Design Museum plans enrage heritage groups
New plans for the radical mixed-use redevelopment of London's Grade II-listed Commonwealth Institute building in Holland Park have angered heritage groups.
The designs have been submitted to the Royal Borough of Kensington & Chelsea Council (RBK&C) by the Office of Metropolitan Architecture (OMA), with the intention of converting the building into a possible new home for the Design Museum. The redevelopment, led by developers Chelsfield Partners, includes the removal of the administration building and extending the basement for retail, restaurant and café uses. In addition it also proposes the construction of a mixed-use building to include a cinema, fitness centre with swimming pool and spa facilities along with two residential buildings to house 72 units.

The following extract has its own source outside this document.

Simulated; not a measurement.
{"material": "R-3m Bi(0001) on Fm-3m HoS(100)", "family": "joints between two conductors", "design": {"substrate": "HoS", "film": "Bi", "fit": 1}, "method": "One abrupt interface between two stoichiometric slabs in vacuum, at 0 K, with the film strained to the substrate. Indices are on the axes of each space group's standard setting. Each crystal was relaxed beforehand in r²SCAN+rVV10 in VASP. The learned potential PET-MAD ranked its faces and endings, and with D3 chose the arrangement, and but for magnetic metals and some other magnets set the film's thinning and inner displacements and each slab's far face, which DFT holds as they are. r²SCAN+rVV10 in our DFT code (PAW, 480 eV, dipole correction) relaxed up to 6 Å on each side of the interface, and the same atoms of each slab alone, for up to three pairs of endings. The values are those of the pair with the highest work of separation less the cost of its two cuts, which is the potential's less what the bare slabs gain in DFT.", "check_against_measurements": {"summary": "The works were compared with published values for 30 pairs. The 6 pairs of solid elements, whose values rest on estimated surface energies, were 0.27 J/m² off (root mean square), but the 24 of a metal on a carbide, nitride or boride, mostly measured as liquid drops and then raised by 28% (the median by which the solid metals' calculated surface energies exceed their liquids' measured surface tensions), were 1.3 J/m² too high on average, and their differences hardly beat predicting none (1.15 against 1.26 J/m²). The work functions of 41 faces, nearly all of elements, were 0.31 eV off, and 0.11 eV too low on average. Works between other compounds, and the distance, are unchecked. About a fifth of the library was added after this comparison: most of its magnets, ordered alloys and semimetals, every crystal of over 24 atoms, and those with Pr, Nd or a noble gas.", "properties": {"work of separation": {"bar": "missed, with an error in a change of 1.18 J/m², against a bar of 0.45 and 1.44 for predicting no change", "least_change_taken_as_resolved": "1.45 J/m²"}, "contact potential": {"bar": "missed, with an error in a change of 0.41 eV, against a bar of 0.30 and 0.82 for predicting no change", "least_change_taken_as_resolved": "0.45 eV"}}}, "known_limit": "Where our DFT code holds a lanthanide's 4f shell in the core, it uses pslibrary's PAW files with an added f projector. That projector was set by agreement with VASP, so a repeat in VASP isn't wholly independent.", "warnings": ["The 4f electrons of Ho are held in the core, as for a trivalent atom, by pslibrary's PAW files with an added f projector that was set by agreement with VASP.", "Nothing tests how far the two crystals would react in time, or whether this interface could be grown. Other faces, endings or oxygen contents can give very different values."], "caution": "Some of these results are doubtful; see the notes after them.", "substrate": {"formula": "HoS", "space_group": "Fm-3m", "lattice_lengths_A": [5.457, 5.457, 5.457], "face": "(100)", "cells_in_the_ending": 1, "outer_planes_before_relaxing": "HoS, HoS at 2.7 Å", "on_the_relaxed_bare_face": "each element's outermost atom lies at a depth of 0.0 Å for S and 0.4 Å for Ho", "bare_work_function_eV": 2.38}, "film": {"formula": "Bi", "space_group": "R-3m", "lattice_lengths_A": [4.524, 4.524, 12.052], "face": "(0001)", "cells_in_the_ending": 1, "outer_planes_before_relaxing": "Bi, Bi at 1.6 Å", "note": "The lattice lengths are the unstrained crystal's, and the bare levels the strained film's.", "bare_work_function_eV": 4.17}, "fit": "5 cells of Bi(0001) on 6 of HoS(100), with [10-10] along [011], in 89.3 Å² and 90 atoms; the film is strained by +2.4% and −1.5% in the plane and −0.3% along its normal", "values": {"work_of_separation_J_per_m2": 0.8, "shortest_distance_across_A": 3.22, "contact_potential_eV": 1.79}, "standard_errors": {}, "definitions": {"work_of_separation_J_per_m2": "The energy to part the interface into two relaxed slabs, with the film still strained.", "shortest_distance_across_A": "The shortest distance between an atom of the substrate and one of the film.", "contact_potential_eV": "The film's work function less the substrate's, on the bare faces that join."}, "search": ["the learned potential PET-MAD, with D3's dispersion, relaxed 32 placings, and has a work of separation of 0.78 J/m² for this one", "HoS ends, before relaxing and in one cell of its face, in HoS, HoS at 2.7 Å", "Bi ends, before relaxing and in one cell of its face, in Bi, Bi at 1.6 Å", "the potential has no spin, and was given Y in place of Ho"], "other_endings": [], "bonding": "shortest distance across 3.22 Å (Bi–Ho, the film's atom first); contacts within 1.17 times their covalent radii and 0.7 Å of both atoms' shortest: Bi–Ho 6.7 per nm² at 3.22–3.74 Å", "structure": {"cell_A": [[-7.718, 0.0, 0.0], [-3.859, -11.576, 0.0], [0.0, 0.0, 38.4]], "symbols": "Ho S Ho S Ho S Ho S Ho S Ho S Ho S Ho S Ho S Ho S Ho S Ho S Ho S Ho S Ho S Ho S Ho S Ho S Ho S Ho S Ho S Ho S Ho S Ho S Ho S Ho S Ho S Ho S Ho S Ho S Bi Bi Bi Bi Bi Bi Bi Bi Bi Bi Bi Bi Bi Bi Bi Bi Bi Bi Bi Bi Bi Bi Bi Bi Bi Bi Bi Bi Bi Bi", "substrate_atoms": 60, "positions_from_the_learned_potential_A": [[-7.72, -7.72, 7.55], [-5.79, -5.79, 7.23], [-5.79, -5.79, 10.11], [-7.72, -7.72, 10.18], [-7.72, -7.72, 12.9], [-5.79, -5.79, 12.9], [-5.79, -5.79, 15.66], [-7.72, -7.72, 15.68], [-7.72, -7.71, 18.4], [-5.78, -5.79, 18.43], [-7.72, -3.86, 7.55], [-5.79, -1.93, 7.23], [-5.79, -1.93, 10.11], [-7.72, -3.86, 10.18], [-7.72, -3.86, 12.9], [-5.79, -1.93, 12.9], [-5.79, -1.93, 15.65], [-7.72, -3.86, 15.71], [-7.72, -3.84, 18.47], [-5.76, -1.93, 18.41], [-3.86, -7.72, 7.55], [-1.93, -5.79, 7.23], [-9.65, -5.79, 10.11], [-3.86, -7.72, 10.18], [-3.86, -7.72, 12.9], [-1.93, -5.79, 12.9], [-1.93, -5.79, 15.65], [-3.86, -7.72, 15.69], [-3.86, -7.74, 18.42], [-1.93, -5.79, 18.42], [-3.86, -3.86, 7.55], [-1.93, -1.93, 7.23], [-1.93, -1.93, 10.11], [-3.86, -3.86, 10.18], [-3.86, -3.86, 12.9], [-1.93, -1.93, 12.9], [-1.93, -1.93, 15.64], [-3.86, -3.86, 15.66], [-3.86, -3.87, 18.37], [-1.96, -1.93, 18.4], [-7.72, -11.57, 7.55], [-5.79, -9.64, 7.23], [-5.79, -9.65, 10.11], [-7.72, -11.58, 10.18], [-3.86, 0.0, 12.9], [-5.79, -9.65, 12.9], [-5.79, -9.65, 15.65], [-7.72, -11.57, 15.65], [-7.71, -11.58, 18.36], [-5.8, -9.65, 18.42], [-3.86, -11.57, 7.55], [-9.65, -9.64, 7.23], [-9.65, -9.65, 10.11], [-3.86, -11.58, 10.18], [0.0, 0.0, 12.9], [-9.65, -9.65, 12.9], [-9.65, -9.65, 15.65], [-7.72, -0.0, 15.72], [-7.72, -0.02, 18.49], [-9.63, -9.66, 18.42], [-5.37, -11.28, 31.17], [-2.76, -2.02, 29.57], [-7.85, -2.03, 27.04], [-5.25, -11.29, 25.46], [-6.43, -4.34, 23.04], [-7.77, -2.04, 21.44], [-5.37, -2.02, 31.17], [-6.62, -4.33, 29.57], [-3.99, -4.35, 27.04], [-5.27, -2.03, 25.44], [-2.57, -6.68, 23.11], [-3.79, -4.32, 21.56], [-5.37, -6.65, 31.17], [-6.62, -8.96, 29.57], [-3.99, -8.98, 27.04], [-5.26, -6.65, 25.45], [-10.28, -11.31, 23.02], [-3.87, -8.93, 21.51], [-1.51, -4.34, 31.17], [-2.76, -6.65, 29.57], [-7.85, -6.66, 27.04], [-9.11, -4.35, 25.46], [-6.43, -8.98, 23.13], [-7.71, -6.72, 21.53], [-9.23, -8.97, 31.17], [-10.48, -11.28, 29.57], [-7.85, -11.29, 27.04], [-9.12, -8.99, 25.45], [-2.57, -2.04, 23.15], [-7.63, -11.32, 21.56]], "relaxed_positions_A": [[-7.72, -7.72, 7.55], [-5.79, -5.79, 7.23], [-5.79, -5.79, 10.11], [-7.72, -7.72, 10.18], [-7.72, -7.72, 12.9], [-5.79, -5.79, 12.9], [-5.79, -5.79, 15.64], [-7.72, -7.72, 15.63], [-7.72, -7.7, 18.31], [-5.79, -5.78, 18.4], [-7.72, -3.86, 7.55], [-5.79, -1.93, 7.23], [-5.79, -1.93, 10.11], [-7.72, -3.86, 10.18], [-7.72, -3.86, 12.9], [-5.79, -1.93, 12.9], [-5.79, -1.93, 15.63], [-7.72, -3.86, 15.64], [-7.73, -3.83, 18.32], [-5.77, -1.93, 18.38], [-3.86, -7.72, 7.55], [-1.93, -5.79, 7.23], [-9.65, -5.79, 10.11], [-3.86, -7.72, 10.18], [-3.86, -7.72, 12.9], [-1.93, -5.79, 12.9], [-1.93, -5.79, 15.64], [-3.86, -7.72, 15.63], [-3.87, -7.74, 18.32], [-1.94, -5.79, 18.4], [-3.86, -3.86, 7.55], [-1.93, -1.93, 7.23], [-1.93, -1.93, 10.11], [-3.86, -3.86, 10.18], [-3.86, -3.86, 12.9], [-1.93, -1.93, 12.9], [-1.94, -1.93, 15.63], [-3.86, -3.86, 15.61], [-3.86, -3.87, 18.29], [-1.96, -1.93, 18.37], [-7.72, -11.57, 7.55], [-5.79, -9.64, 7.23], [-5.79, -9.65, 10.11], [-7.72, -11.58, 10.18], [-3.86, 0.0, 12.9], [-5.79, -9.65, 12.9], [-5.79, -9.64, 15.64], [-7.72, -11.57, 15.6], [-7.72, -11.57, 18.28], [-5.8, -9.65, 18.39], [-3.86, -11.57, 7.55], [-9.65, -9.64, 7.23], [-9.65, -9.65, 10.11], [-3.86, -11.58, 10.18], [0.0, 0.0, 12.9], [-9.65, -9.65, 12.9], [-9.65, -9.64, 15.64], [-7.72, 0.0, 15.64], [-7.73, -0.02, 18.3], [-9.64, -9.65, 18.39], [-5.36, -11.28, 31.13], [-2.76, -2.02, 29.54], [-7.85, -2.04, 27.0], [-5.21, -11.29, 25.43], [-6.42, -4.41, 22.98], [-7.72, -2.09, 21.41], [-5.36, -2.02, 31.13], [-6.62, -4.33, 29.54], [-3.99, -4.35, 27.0], [-5.24, -2.02, 25.4], [-2.54, -6.65, 23.07], [-3.76, -4.31, 21.5], [-5.36, -6.65, 31.13], [-6.62, -8.96, 29.54], [-3.99, -8.98, 27.0], [-5.23, -6.65, 25.41], [-10.29, -11.31, 22.91], [-3.83, -8.86, 21.46], [-1.5, -4.34, 31.13], [-2.76, -6.65, 29.54], [-7.85, -6.67, 27.0], [-9.08, -4.34, 25.43], [-6.41, -9.03, 23.08], [-7.67, -6.78, 21.48], [-9.22, -8.97, 31.13], [-10.48, -11.28, 29.54], [-7.85, -11.3, 27.0], [-9.09, -8.98, 25.41], [-2.55, -2.05, 23.09], [-7.6, -11.33, 21.49]], "largest_force_eV_per_A": 0.025}, "notes_on_the_results": {"warnings": ["Bi has few states at its Fermi level, which its faces, strain or doping can therefore move, and it's calculated without spin–orbit coupling."]}, "run_times": ["structure search with the learned potential PET-MAD and D3 (90 atoms): 123 s on 16 vCPUs (AMD EPYC).", "r²SCAN+rVV10 relaxation of a slab in our DFT code, 3 runs (30 to 90 atoms): 30 to 195 s each on 16 vCPUs (AMD EPYC, Intel Xeon).", "r²SCAN+rVV10 single point of a slab in our DFT code (90 atoms): 270 s on 60 vCPUs (AMD EPYC).", "r²SCAN+rVV10 single point of a slab in our DFT code, 2 runs (30 to 60 atoms): 58 to 142 s each on 16 vCPUs (AMD EPYC)."]}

Heritage and local campaign groups are outraged by the developer's apparent failure to retain much of the original 1962 design. The project would remove or significantly alter the existing floor level of the main building, the ancillary block, the flagpoles, walkways and interior void. Twentieth Century Society (C20 Society) in particular is "disappointed that OMA have not risen to the challenge of combining innovative new architecture and sensitive refurbishment", or taken the advice it and Heritage England provided pre-application.
A spokesperson for C20 Society said: "The planning application states that the brief will allow for 'the Design Museum or some comparable institution' to occupy the altered building. All the other significant areas would be destroyed. This is not a satisfactory, conservation-led approach for a Grade II-listed site of international importance that is also a registered park and garden in a conservation area. The C20 Society, in conjunction with The World Monuments Fund, SAVE, The Edwardes Square Scarsdale and Abingdon Association, have commissioned a conservation assessment for the site by the Architectural History Practice. The report, which presents a recent assessment of the site, concluded that "any proposals for development should start from the premise that the whole of the present building and its setting is significant and the utmost care should be taken to preserve as much as possible of that significance".
A public consultation on the plans is due to start today and end 22 May 2009, and C20 Society plans to make a "proper representation to RBK&C".